WORK INSTRUCTION
According to the article on Indonesia's economy below, what value had actual foreign direct investment reached by the end of September, as reported by the Investment Coordinating Board? Please give the amount in US dollars.

EXTRACTED TEXT
Urip Hudiono, Jakarta – Rising investment and an in-check inflation rate are seen pushing Indonesia's economy toward the 6.3 percent growth targeted by the government for the year.

The Investment Coordinating Board (BKPM) reported last week that actual foreign direct investment (FDI) had by the end of September nearly doubled to US$8.54 billion – mostly in the transportation and communications sectors – from $4.29 billion in the same period last year.

The BKPM noted a more than threefold rise in FDI approvals to $33.03 billion during this period, mostly in the chemical industries, while domestic investment approvals increased 58 percent to Rp 171.46 trillion.

The Finance Ministry highlighted stronger investment and higher consumption in its latest assessment of the economy last week, seeing both as providing the stimulus for faster growth of between 6.2 and 6.4 percent year-on-year for the three months to September – slightly higher than the 6.3 percent growth registered in the second quarter.

The government expects Indonesia's economy to grow by an overall 6.3 percent for 2007, and faster still at 6.8 percent next year. The economy grew by 5.5 percent last year, slightly lower than 2005's 5.6 percent.

For 2007's third quarter, investment is expected to grow by between 7.17 and 7.27 percent, the Finance Ministry's Fiscal Policy Agency said, up from 6.86 percent the previous quarter.

Private consumption is also expected to grow by between 4.79 and 4.86 percent from 4.66 percent the previous quarter, and government consumption between 3.58 and 3.87 percent from 3.83 percent.

STORED DATA
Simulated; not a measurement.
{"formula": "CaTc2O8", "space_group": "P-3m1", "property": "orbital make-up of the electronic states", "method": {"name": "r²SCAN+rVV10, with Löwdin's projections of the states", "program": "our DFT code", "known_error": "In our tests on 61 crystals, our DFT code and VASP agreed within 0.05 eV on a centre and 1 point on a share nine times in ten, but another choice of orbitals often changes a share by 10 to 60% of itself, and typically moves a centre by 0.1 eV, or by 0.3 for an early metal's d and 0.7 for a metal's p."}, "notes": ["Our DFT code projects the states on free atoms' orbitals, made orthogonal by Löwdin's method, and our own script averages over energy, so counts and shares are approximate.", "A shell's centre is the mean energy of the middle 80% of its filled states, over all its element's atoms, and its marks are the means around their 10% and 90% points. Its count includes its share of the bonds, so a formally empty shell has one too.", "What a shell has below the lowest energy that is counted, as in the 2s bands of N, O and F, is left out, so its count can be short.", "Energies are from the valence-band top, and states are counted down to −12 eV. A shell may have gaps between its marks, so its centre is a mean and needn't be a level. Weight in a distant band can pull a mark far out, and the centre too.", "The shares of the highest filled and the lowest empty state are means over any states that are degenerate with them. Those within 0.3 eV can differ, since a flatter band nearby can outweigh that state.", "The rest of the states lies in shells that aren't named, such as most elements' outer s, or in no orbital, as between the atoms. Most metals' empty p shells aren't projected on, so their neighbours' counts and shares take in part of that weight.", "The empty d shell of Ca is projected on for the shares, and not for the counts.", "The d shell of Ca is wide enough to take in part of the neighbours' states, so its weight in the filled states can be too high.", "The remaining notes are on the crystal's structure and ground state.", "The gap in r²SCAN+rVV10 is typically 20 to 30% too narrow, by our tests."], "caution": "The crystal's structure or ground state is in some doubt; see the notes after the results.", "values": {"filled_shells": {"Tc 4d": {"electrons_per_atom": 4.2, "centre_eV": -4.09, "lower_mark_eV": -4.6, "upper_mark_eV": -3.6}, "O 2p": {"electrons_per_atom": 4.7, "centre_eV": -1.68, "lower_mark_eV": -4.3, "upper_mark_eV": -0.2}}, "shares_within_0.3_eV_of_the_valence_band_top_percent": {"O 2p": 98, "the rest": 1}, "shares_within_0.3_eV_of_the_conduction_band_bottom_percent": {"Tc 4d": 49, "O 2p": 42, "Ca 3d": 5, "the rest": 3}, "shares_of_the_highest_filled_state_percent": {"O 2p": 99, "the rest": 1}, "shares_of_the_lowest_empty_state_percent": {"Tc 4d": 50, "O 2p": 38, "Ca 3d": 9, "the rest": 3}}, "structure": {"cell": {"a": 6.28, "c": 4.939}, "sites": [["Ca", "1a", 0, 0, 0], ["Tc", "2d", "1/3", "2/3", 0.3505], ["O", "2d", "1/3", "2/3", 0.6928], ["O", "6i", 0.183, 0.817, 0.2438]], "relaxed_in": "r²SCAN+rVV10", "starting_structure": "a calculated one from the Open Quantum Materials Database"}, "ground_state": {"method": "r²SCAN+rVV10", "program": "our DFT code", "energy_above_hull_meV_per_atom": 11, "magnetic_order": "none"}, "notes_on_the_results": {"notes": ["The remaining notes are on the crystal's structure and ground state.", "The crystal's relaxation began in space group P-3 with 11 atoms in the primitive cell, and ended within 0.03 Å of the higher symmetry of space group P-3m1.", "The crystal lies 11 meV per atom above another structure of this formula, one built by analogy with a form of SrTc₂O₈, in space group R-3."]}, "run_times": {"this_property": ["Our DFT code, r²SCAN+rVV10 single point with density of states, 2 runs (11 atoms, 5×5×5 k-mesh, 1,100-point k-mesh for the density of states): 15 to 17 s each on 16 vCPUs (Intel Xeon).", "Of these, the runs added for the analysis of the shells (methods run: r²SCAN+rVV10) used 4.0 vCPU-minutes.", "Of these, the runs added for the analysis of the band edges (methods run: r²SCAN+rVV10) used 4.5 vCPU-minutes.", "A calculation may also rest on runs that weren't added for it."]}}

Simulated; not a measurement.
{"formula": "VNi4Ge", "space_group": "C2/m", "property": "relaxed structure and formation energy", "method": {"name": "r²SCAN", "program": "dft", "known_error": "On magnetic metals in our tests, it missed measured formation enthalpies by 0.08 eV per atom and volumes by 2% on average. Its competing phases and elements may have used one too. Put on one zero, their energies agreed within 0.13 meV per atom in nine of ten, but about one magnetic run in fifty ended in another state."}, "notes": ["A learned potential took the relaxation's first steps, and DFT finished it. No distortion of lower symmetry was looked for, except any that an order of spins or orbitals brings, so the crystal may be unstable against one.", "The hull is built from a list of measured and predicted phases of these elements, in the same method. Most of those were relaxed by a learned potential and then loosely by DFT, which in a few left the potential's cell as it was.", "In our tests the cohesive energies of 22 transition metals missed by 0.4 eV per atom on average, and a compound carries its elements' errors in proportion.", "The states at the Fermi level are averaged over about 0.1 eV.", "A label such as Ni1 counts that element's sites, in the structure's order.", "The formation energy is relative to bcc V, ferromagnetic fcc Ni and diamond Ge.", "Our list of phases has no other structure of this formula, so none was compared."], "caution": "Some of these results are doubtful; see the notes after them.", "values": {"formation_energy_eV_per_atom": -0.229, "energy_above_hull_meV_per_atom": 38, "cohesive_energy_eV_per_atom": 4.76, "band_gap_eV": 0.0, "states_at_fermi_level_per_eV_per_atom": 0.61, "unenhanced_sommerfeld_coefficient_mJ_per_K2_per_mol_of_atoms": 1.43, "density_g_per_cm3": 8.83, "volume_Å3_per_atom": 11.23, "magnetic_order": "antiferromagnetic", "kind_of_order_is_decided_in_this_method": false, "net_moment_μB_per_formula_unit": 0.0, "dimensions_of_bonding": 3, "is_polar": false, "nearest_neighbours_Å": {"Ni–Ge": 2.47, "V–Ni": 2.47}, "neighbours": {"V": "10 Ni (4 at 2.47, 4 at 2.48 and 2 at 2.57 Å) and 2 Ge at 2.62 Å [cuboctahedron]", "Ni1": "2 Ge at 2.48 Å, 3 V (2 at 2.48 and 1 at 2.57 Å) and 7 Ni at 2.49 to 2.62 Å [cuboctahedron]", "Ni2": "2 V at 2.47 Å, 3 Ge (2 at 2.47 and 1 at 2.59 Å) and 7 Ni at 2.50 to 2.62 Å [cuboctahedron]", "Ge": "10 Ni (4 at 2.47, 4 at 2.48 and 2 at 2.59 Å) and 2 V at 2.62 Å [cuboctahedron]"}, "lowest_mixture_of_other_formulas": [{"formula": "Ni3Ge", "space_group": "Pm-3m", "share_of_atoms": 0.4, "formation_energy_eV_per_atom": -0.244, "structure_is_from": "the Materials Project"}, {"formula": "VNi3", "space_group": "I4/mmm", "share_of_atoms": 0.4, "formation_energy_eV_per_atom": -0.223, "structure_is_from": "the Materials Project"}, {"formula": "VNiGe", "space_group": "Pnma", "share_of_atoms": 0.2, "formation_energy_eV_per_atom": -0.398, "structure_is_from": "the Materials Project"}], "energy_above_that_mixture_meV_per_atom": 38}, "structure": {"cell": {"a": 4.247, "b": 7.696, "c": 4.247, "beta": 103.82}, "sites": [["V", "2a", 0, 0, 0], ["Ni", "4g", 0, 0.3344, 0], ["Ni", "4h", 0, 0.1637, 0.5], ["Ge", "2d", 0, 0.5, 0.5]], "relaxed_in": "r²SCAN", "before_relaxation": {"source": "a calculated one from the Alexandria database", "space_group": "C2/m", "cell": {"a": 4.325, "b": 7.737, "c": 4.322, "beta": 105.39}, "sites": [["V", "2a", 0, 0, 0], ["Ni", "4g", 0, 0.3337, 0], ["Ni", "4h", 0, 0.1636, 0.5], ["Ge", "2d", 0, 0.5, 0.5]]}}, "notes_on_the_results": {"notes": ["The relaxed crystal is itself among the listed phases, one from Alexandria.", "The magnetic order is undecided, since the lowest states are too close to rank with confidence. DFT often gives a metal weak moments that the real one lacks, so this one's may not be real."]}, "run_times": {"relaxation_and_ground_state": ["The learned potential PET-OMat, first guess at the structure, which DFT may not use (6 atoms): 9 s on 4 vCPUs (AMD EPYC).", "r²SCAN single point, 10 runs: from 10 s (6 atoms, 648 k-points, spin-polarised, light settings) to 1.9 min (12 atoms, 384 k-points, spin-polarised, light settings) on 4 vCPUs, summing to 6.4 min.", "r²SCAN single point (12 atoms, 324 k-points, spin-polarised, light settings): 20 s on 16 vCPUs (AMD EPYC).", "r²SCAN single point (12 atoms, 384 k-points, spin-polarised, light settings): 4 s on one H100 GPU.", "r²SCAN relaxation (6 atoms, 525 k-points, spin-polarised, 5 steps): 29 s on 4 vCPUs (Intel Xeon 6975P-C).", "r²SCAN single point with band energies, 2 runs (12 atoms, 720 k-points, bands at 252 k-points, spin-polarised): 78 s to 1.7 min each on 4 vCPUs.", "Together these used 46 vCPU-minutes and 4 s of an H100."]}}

RESPONSE FOR THIS EXERCISE
US$8.54 billion